### INSTRUCTIONS TO FOLLOW
Answer these questions using the extract on The English Mail-Coach below.
(a) In which magazine did the essay first appear?
(b) What is the title of Part I?
(c) To which animal does De Quincey compare a veteran mail-coachman?
*** Opening SOURCE EXTRACT ***
The English Mail-Coach is an essay by the English author Thomas De Quincey. A "three-part masterpiece" and "one of his most magnificent works,"[1] it first appeared in 1849 in Blackwood's Edinburgh Magazine, in the October (Part I) and December (Parts II and III) issues.

The essay is divided into three sections:

  • Part I, "The Glory of Motion," is devoted to a lavish description of the mail coach system then in use in England, and the sensations of riding on the outside upper seats of the coaches (in the author's often opium-tinged perceptions). With many digressions (on subjects ranging from Chaucer's poetry to a comparison of the River Thames with the Mississippi), De Quincey discusses the "grandeur and power" of the mail-coach ride; prior to the invention of the railroad, the mail coach represented the ultimate in transportation, in speed and force and controlled energy. Perhaps the most memorable and frequently-cited portion of Part I is De Quincey's comparison of one veteran mail-coachman to a crocodile. The crocodile-coachman's pretty granddaughter is memorialized as "Fanny of the Bath Road."
*** Closing SOURCE EXTRACT ***
*** Opening INFORMATION SUPPLIED ***
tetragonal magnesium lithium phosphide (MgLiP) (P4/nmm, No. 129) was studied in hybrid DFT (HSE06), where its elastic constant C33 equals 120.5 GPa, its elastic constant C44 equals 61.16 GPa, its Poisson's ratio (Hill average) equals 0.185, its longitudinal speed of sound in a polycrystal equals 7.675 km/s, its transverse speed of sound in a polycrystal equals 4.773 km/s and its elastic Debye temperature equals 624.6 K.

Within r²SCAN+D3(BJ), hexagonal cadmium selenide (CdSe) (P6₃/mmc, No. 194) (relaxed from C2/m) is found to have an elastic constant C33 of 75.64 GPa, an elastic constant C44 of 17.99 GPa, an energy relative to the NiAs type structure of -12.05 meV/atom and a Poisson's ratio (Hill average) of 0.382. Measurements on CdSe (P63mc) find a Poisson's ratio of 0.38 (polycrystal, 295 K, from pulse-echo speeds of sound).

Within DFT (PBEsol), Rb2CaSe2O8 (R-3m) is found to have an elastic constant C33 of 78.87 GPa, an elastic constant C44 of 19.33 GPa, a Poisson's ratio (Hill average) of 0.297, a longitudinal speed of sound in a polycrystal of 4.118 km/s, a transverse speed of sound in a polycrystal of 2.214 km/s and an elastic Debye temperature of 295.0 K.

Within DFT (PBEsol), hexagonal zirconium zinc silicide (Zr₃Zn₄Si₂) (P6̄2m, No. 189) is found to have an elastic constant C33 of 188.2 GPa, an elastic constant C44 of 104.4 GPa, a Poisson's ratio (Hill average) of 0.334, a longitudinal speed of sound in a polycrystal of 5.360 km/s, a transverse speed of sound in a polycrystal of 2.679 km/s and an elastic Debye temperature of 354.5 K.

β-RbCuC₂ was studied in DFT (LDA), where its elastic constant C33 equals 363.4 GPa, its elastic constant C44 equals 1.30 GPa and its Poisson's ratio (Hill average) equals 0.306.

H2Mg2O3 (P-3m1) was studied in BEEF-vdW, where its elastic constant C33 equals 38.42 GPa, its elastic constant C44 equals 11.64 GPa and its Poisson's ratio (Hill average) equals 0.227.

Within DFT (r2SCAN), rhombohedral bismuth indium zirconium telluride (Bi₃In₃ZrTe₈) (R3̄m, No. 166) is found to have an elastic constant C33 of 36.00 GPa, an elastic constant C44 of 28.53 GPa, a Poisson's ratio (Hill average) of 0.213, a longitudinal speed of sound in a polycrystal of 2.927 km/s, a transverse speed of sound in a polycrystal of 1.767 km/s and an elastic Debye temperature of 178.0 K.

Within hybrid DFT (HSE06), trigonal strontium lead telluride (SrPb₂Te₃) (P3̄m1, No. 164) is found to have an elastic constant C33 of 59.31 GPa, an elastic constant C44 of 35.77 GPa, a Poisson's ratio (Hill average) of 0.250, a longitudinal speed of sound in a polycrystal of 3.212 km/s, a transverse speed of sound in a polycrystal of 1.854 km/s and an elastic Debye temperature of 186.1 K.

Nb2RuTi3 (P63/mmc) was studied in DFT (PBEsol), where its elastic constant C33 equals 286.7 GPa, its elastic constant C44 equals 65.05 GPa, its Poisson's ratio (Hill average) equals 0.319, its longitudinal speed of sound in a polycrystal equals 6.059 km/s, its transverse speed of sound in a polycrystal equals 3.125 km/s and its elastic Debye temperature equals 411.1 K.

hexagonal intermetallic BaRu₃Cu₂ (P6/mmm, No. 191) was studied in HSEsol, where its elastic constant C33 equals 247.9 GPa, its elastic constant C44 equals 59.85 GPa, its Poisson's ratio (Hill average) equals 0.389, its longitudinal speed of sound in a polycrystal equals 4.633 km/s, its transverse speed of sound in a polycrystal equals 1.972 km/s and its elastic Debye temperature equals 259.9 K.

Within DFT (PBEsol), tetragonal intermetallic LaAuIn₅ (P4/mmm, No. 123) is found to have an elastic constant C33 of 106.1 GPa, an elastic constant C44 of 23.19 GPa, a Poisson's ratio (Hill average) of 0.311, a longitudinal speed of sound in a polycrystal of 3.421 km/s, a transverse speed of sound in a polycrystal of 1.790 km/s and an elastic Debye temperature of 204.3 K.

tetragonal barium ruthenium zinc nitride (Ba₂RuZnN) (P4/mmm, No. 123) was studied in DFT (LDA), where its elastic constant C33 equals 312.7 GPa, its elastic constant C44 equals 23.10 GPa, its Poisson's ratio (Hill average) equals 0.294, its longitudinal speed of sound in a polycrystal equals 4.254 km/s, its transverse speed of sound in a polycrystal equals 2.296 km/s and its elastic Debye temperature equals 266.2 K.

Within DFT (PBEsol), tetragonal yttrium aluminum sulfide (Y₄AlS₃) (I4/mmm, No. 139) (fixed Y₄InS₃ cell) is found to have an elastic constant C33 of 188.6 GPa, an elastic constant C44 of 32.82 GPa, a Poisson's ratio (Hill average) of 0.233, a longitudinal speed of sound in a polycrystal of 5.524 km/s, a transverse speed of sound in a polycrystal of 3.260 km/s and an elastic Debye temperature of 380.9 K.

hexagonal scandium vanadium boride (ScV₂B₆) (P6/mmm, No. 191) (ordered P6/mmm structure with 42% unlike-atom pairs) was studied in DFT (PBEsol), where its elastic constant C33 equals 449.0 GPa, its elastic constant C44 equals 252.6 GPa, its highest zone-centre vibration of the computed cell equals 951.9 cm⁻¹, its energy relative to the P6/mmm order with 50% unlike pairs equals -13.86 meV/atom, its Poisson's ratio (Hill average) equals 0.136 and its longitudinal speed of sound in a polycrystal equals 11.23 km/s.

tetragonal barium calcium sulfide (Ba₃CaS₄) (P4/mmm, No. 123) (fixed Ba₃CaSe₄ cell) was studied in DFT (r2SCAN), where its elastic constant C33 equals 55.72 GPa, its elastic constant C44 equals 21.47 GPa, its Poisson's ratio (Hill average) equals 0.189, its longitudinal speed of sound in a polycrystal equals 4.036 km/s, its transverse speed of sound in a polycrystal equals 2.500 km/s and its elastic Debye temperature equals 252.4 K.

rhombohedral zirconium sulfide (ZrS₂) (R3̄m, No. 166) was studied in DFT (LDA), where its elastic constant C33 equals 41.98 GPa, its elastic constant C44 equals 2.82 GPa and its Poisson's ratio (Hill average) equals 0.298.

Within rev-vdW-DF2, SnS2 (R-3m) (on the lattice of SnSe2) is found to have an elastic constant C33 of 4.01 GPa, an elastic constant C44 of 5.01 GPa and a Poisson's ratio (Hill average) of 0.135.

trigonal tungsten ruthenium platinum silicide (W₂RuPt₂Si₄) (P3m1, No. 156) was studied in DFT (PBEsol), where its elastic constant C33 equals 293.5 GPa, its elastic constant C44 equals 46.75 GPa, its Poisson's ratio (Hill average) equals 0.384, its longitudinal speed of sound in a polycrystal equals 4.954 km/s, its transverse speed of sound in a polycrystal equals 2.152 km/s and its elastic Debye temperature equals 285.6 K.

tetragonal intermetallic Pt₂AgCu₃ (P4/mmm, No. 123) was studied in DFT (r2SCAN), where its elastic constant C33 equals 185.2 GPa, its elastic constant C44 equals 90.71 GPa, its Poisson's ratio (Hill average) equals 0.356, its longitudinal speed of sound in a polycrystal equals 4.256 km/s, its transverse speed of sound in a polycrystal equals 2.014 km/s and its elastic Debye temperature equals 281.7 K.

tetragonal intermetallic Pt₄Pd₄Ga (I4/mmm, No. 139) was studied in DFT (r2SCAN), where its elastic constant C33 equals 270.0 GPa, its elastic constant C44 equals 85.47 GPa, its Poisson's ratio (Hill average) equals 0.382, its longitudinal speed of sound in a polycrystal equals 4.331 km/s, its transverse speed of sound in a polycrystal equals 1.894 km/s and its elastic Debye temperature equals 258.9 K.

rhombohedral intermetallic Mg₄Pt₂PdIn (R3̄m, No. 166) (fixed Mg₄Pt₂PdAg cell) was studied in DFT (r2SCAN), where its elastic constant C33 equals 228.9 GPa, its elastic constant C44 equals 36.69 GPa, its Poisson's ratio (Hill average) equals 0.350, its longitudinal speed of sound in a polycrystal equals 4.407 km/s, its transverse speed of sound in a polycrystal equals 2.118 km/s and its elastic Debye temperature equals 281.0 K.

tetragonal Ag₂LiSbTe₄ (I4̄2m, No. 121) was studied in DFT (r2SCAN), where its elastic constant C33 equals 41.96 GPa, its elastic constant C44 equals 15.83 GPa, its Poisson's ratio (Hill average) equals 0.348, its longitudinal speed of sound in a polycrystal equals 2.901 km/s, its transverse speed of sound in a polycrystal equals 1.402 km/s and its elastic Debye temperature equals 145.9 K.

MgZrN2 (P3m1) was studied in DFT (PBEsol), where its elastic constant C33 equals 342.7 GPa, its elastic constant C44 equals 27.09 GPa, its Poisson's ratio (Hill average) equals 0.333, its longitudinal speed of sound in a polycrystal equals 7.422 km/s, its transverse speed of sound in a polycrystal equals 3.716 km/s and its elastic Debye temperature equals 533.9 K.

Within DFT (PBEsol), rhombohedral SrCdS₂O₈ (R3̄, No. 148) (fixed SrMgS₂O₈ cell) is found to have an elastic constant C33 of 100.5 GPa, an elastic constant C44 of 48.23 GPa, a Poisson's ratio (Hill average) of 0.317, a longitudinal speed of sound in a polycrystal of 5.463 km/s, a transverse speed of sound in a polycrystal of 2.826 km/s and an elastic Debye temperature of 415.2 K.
*** Closing INFORMATION SUPPLIED ***
### OUTPUT
(a) The essay first appeared in Blackwood's Edinburgh Magazine.
(b) Part I is titled "The Glory of Motion."
(c) De Quincey compares the mail-coachman to a crocodile.